REQUIRED WORK:
Answer these short questions from the 2023 AR guide.
(a) In what units are the PAN and TILT values of the camera given?
(b) Across what range must the system know the radial distortion characteristics of the lens?
(c) In the analogy, what projects from the optical center of the camera?

======== PASSAGE FOR REVIEW ========

2023 SMT AR Guide | SMT Presentations

2023 AR GUIDE

GENERAL BACKGROUND

FUNDAMENTAL PREMISE

Virtually inserting a graphic into a live video stream or a recorded video stream of the real world so that the resulting combined output looks like the inserted graphic is plausibly part of the real-world scene requires a system that “knows” for each frame of video produced:

The exact [ X, Y, Z ] coordinates in real-world space of the camera’s optical center for:
- the camera that is producing the live video stream; or
- the camera whose video stream was recorded;
The POV or Line of Projection of the camera
- (i.e., the PAN and TILT values in absolute degrees of rotation)
The ZOOM and FOCUS values (in absolute units) of the camera
- (i.e., how far along the Line of Projection is the camera focused)
The RADIAL DISTORTION CHARACTERISTICS of the lens across all zoom levels
A precise 3-D computer model of the real-world space
A precise registration/mapping of the 3-D computer model onto the real-world space

POINT OF VIEW (POV) or LINE OF PROJECTION

Is where the camera is pointing at any given moment
Is a function at any given moment of:
- [ X, Y, Z ] COORDINATES in real-world space of the camera’s optical center
- the PAN and TILT values of the camera
Is the “Line of Projection” from the [ X, Y, Z ] optical center of the camera at any given moment based on
PAN and TILT Values

Analogy: Think of a single beam of light that projects from optical center of the camera panning and tilting the camera can point that single beam of light at anything in the scene.

======== DATA RECORDS ========

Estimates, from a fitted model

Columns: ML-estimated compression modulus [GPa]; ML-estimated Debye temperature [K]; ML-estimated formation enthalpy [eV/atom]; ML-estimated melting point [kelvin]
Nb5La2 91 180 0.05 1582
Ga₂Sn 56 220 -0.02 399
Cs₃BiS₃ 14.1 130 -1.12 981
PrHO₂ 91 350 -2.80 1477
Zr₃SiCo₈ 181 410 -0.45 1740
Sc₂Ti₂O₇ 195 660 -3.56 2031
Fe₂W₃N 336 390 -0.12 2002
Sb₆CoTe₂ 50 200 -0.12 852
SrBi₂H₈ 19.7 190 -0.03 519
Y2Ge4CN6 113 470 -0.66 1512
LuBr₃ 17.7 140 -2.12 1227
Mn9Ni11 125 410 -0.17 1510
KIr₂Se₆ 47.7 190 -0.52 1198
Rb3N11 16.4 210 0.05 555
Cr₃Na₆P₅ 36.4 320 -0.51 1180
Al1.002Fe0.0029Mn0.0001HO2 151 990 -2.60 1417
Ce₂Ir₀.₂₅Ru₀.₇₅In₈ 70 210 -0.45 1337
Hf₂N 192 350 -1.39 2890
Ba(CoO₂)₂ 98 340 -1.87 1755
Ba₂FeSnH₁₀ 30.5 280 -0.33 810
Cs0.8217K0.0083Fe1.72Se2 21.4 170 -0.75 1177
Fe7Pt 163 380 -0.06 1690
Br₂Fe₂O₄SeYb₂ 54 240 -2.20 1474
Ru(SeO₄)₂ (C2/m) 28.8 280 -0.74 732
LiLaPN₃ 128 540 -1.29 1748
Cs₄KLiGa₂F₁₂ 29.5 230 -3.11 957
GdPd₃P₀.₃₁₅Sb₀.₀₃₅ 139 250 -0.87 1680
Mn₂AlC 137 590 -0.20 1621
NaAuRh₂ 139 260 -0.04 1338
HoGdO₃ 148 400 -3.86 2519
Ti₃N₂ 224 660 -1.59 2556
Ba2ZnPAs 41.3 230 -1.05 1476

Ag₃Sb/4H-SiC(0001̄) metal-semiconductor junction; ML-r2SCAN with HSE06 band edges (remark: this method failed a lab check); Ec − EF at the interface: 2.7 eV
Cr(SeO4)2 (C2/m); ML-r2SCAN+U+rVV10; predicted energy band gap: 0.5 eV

========

OUTPUT OF THE TASK:
(a) Absolute degrees of rotation.
(b) Across all zoom levels.
(c) A single beam of light.